St. Petersburg, Fla. (WFLA) – St. Petersburg Police Chief Anthony Holloway says he stands behind his school resource officer who tased a student at John Hopkins Middle School.
A disturbing cell phone video circulating on social media shows the moment Officer Bobby Johnson used his taser to bring down an eighth grader, while his classmates watched in the school cafeteria. This occurred May 23.
Holloway said the cell phone video doesn’t show the whole story. He has viewed surveillance video from the school that shows what leads up to the incident. The school district, however, has not allowed the boy’s mother to see that video, citing privacy concerns of other students who may be visible in the video.
“Once you see the tape that school board has, you’re going to see the other side of the story, that the officer did do everything possible before he had to go to his taser,” Holloway said.
The boy’s mother, Lakeshia Aikens, is livid and questions why the officer used such force. She said if her son is doing something in the video that warrants the tasing, she wants to know so she can address the behavior at home.
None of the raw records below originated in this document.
Simulation summary

When In3Ga3As2Sb4 in P3m1 is calculated with SevenNet-l3i5 (machine-learned potential) (remark: without LO-TO splitting), the highest Γ-point phonon frequency is 203 1/cm.
When TaZnSi2 in P4/mmm (on the lattice of TaZnAl2) is calculated with rev-vdW-DF2, the electronic density of states near the Fermi level (within about 0.2 eV) is 0.655 states/eV per atom.
We ran r2SCAN+D3(BJ)+SOC on CsKAgSb in P21/m (-3.6% biaxial strain in the (001) plane) and found that its theoretical lowest direct band-gap energy E_dir is 1.188 eV.
We ran DFT-PBEsol on SrLaAuS3 in Cmcm and found that its lowest optical phonon frequency at Γ (imaginary shown as negative) is 33.57 1/cm, its direction-averaged optical dielectric constant is 7.365 and its orientationally averaged refractive index in the long-wavelength limit is 2.714.
We ran DFT-PBEsol on wolframite-type InTaO4 (ε_biax = +1% in the (001) plane) and found that its E_strain is 2.109 meV/atom and its mean in-plane stress σ∥ (positive = tensile) is 2.763 GPa.
We ran PET-OMAD-S+D3(BJ) (machine-learned potential) on BeZn2CdTe4 in P-42m and found that its lowest optical phonon frequency at Γ (imaginary shown as negative) is 46.95 1/cm.
We ran DFT (LDA) on AsPTe3 in Cm and found that its lowest optical phonon frequency at Γ (imaginary shown as negative) is 45.54 1/cm.
We ran DFT-PBEsol on BaMgAsH in P4/nmm and found that its ΘD (elastic) is 283.6 K.
We ran DFT-r2SCAN on HfSn3O8 in Pmmm and found that its ΘD (elastic) is 530.8 K.
When BaIBr in F-43m is calculated with DD-RSH-CAM+SOC, the theoretical energy gap is 6.34 eV. When BaIBr (Pnma) is measured, the optical gap is 5.35 eV (exciton peak in VUV luminescence excitation spectrum).
We ran DFT (LDA) on SbNTe in P2_1/c ((001)-plane biaxial strain: +3%, cell clamped out of plane) and found that its theoretical lowest direct band-gap energy E_dir is 0.934 eV.
We ran DFT-HSE06 on Ba4ZnBi5 in C2/m and found that its V/N is 38.2 Å³/atom.
When h-BN is calculated with PBEsol on HSE06 bands with spin–orbit coupling, the orientation-averaged electron mobility at 300 K is 52.08 cm²/(V s), the in-plane (basal) electron mobility at 300 K is 74.22 cm²/(V s), the μe along c at 300 K is 7.777 cm²/(V s), the electron mobility along the stress direction at 300 K is 74.22 cm²/(V s), the average electron mobility perpendicular to the stress at 300 K is 41.00 cm²/(V s) and the orientation-averaged mobility of holes at 300 K is 85.29 cm²/(V s). Experiment gives it an electron mobility of 50 cm²/(V s) (hexagonal) and a hole mobility of 20 cm²/(V s) (hexagonal (h-BN)).
When Au6Bi3Te2Se in Cm is calculated with DFT-r2SCAN, the bulk modulus B is 60 GPa.
We ran DFT-HSE06 on eta-AuSn4 in Ccce (uniaxial [100] strain of -3%) and found that its electronic density of states near the Fermi level (within about 0.2 eV) is 0.367 states/eV per atom and its uniaxial stress (tension positive) is -2.054 GPa.
When Al3GaPNAs2 in Amm2 is calculated with vdW-DF-cx, the mixing enthalpy with respect to Amm2 Al3GaN2As2 and Amm2 Al3GaP2As2 is 80.85 meV/atom.
When CdBiSbF8 in Cm is calculated with rVV10, the V/N is 15.6 Å³/atom.
When AgTi2As3 in P-4m2 is calculated with PET-OMat-S (machine-learned potential), the lowest optical phonon frequency at Γ (imaginary shown as negative) is 58.32 1/cm.
We ran DFT-r2SCAN on ordered K0.6Li0.4I in Imm2 and found that its ε(0) is 5.4.
We ran PBE0 on HgPbF6 in R-3 (remark: doubtful: it relaxed to a cell whose proportions differ from the given one's by over 8%) and found that its theoretical energy gap is 3.73 eV.
When TiTaIn2 in P4/mmm is calculated with DFT-PBEsol, the electronic density of states near the Fermi level (within about 0.2 eV) is 0.617 states/eV per atom, the Hill shear modulus is 59.18 GPa, the Young's modulus (Voigt–Reuss–Hill average) is 153.9 GPa, the elastic tensor component C11 is 250.5 GPa, the elastic tensor component C12 is 50.65 GPa and the elastic tensor component C13 is 94.38 GPa.
When ordered Ge0.25Si0.75 in P-4m2 (ε_biax = +0.75% in the (001) plane) is calculated with DFT-PBEsol (remark: doubtful: two programs disagree under PBEsol), the average κL at 300 K is 70.69 W/mK and the c-axis lattice thermal conductivity at 300 K is 61.95 W/mK. When Ge0.25Si0.75 (alloy, amorphous) is measured, the thermal conductivity is 0.76 W/(m K) (298 K, cross-plane, sputtered film).
We ran PET-MAD-S 1.6+D3(BJ) (machine-learned potential) on ordered HfS1.5Se0.5 in Pm ((100)-plane biaxial strain: -2.25%, cell clamped out of plane) and found that its E_strain is 11.85 meV/atom and its mean in-plane stress σ∥ (positive = tensile) is -3.816 GPa.
We ran DFT-HSE06 on Ti2CN4 in P-3m1 (using the Hf2CN4 cell parameters) and found that its average nearest-neighbor distance is 1.668 Å and its average Ti-site bond length (4 nearest neighbors) is 2.054 Å.
We ran DFT-PBEsol on InAl2NP2 in P3m1 (4 GPa) (remark: without LO-TO splitting) and found that its highest Γ-point phonon frequency is 703 1/cm.
When HfPd3Zn2 in P4/mmm is calculated with r2SCAN+D3(BJ), the V/N is 15.2 Å³/atom.
We ran DFT (LDA) on Zn2SeTe in P-4m2 (+1.5% uniaxial strain along [001], other dimensions held) and found that its theoretical energy gap is 0.89 eV. When unstrained ZnSe0.5Te0.5 (alloy, F-43m) is measured, the band gap is 2.3 eV.
When KGaPH in P3m1 is calculated with DFT-r2SCAN, the mass density is 2.936 g/cm^3, the average nearest-neighbor distance is 2.055 Å, the a is 3.922 Å, the c-axis lattice parameter is 5.980 Å and the average K-site bond length (3 nearest neighbors) is 2.560 Å.
When ZrSi5C4Ge2 in P3m1 is calculated with MS1, the electronic density of states near the Fermi level (within about 0.4 eV) is 0.226 states/eV per atom.
We ran SevenNet-0 (machine-learned potential) on Ga3AlN3As in Pm (ε_biax = +1.2% in the (001) plane) and found that its E_strain is 1.581 meV/atom and its mean in-plane stress σ∥ (positive = tensile) is 1.565 GPa.
We ran r2SCANh on AlB4N3P2 in R3m (ε_biax = -2% in the (0001) plane) and found that its theoretical energy gap is 0.81 eV.
When cubic TiAl3 (ε_biax = +0.5% in the (001) plane) is calculated with DFT-HSE06, the electronic density of states near the Fermi level (within about 0.2 eV) is 0.495 states/eV per atom, the ⟨vF⟩ is 5.831 10⁵ m/s, the E_strain is 0.493 meV/atom and the mean in-plane stress σ∥ (positive = tensile) is 1.084 GPa.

The cell phone video shows Aikens’ son, who appears to be standing still, being tased and falling to the ground. The video also captured the sound of Johnson’s taser when it was fired.
Johnson discharged the taser a second time, but it’s unclear if the leads took.
“My son could have died,” Aikens said. “The way he hit the ground. I was like, ‘Whoa.'”
Aikens said the officer told her that her son charged at him after he threatened school administrators and that he had no choice but to use his taser. Another video may show what led up to the incident, but Pinellas County Schools won’t release it.
Aikens was told that surveillance video in the cafeteria shows more than what was recorded on a cell phone.
In a statement last week, a district spokeswoman told Better Call Behnken that school policy prohibits them from showing the video to the boy’s mother and that the officer is not an employee of Pinellas County Schools.
Pinellas County Schools does not release video taken on campus to parents as it can violate student privacy laws and/or reveal confidential and exempt safety and security information (per 1002.221, F.S. and ss. 119.071(3)(a) and 281.301, F.S.)
The School Resource Officer who deployed his taser is not an employee of Pinellas County Schools. It would be up to the St. Petersburg Police Department to determine if his actions were appropriate. Pinellas County Schools staff will work with the St. Petersburg Police Department as they review the incident.”
However, this week the district said they’ve decided to have the area superintendent who oversees this school watch this video. That person will call the mother to discuss her concerns. Meanwhile, the district says it is now looking into the practice of reviewing videos with parents.
This is after 8 On Your Side interviewed Attorney Charles Gallagher, who says the district’s legal response is flawed.
Gallagher says under the Federal Family Educational and Privacy Rights Code, the mother should be able to see the video because this incident led to discipline that is in her son’s school record.
“If there’s a privacy concern, there are alternate means to go ahead and prevent that, to pixelate or redact those other kids,” Gallagher said. “So I don’t think there’s a basis to go ahead and have a wholesale refusal to show the video to the mom.”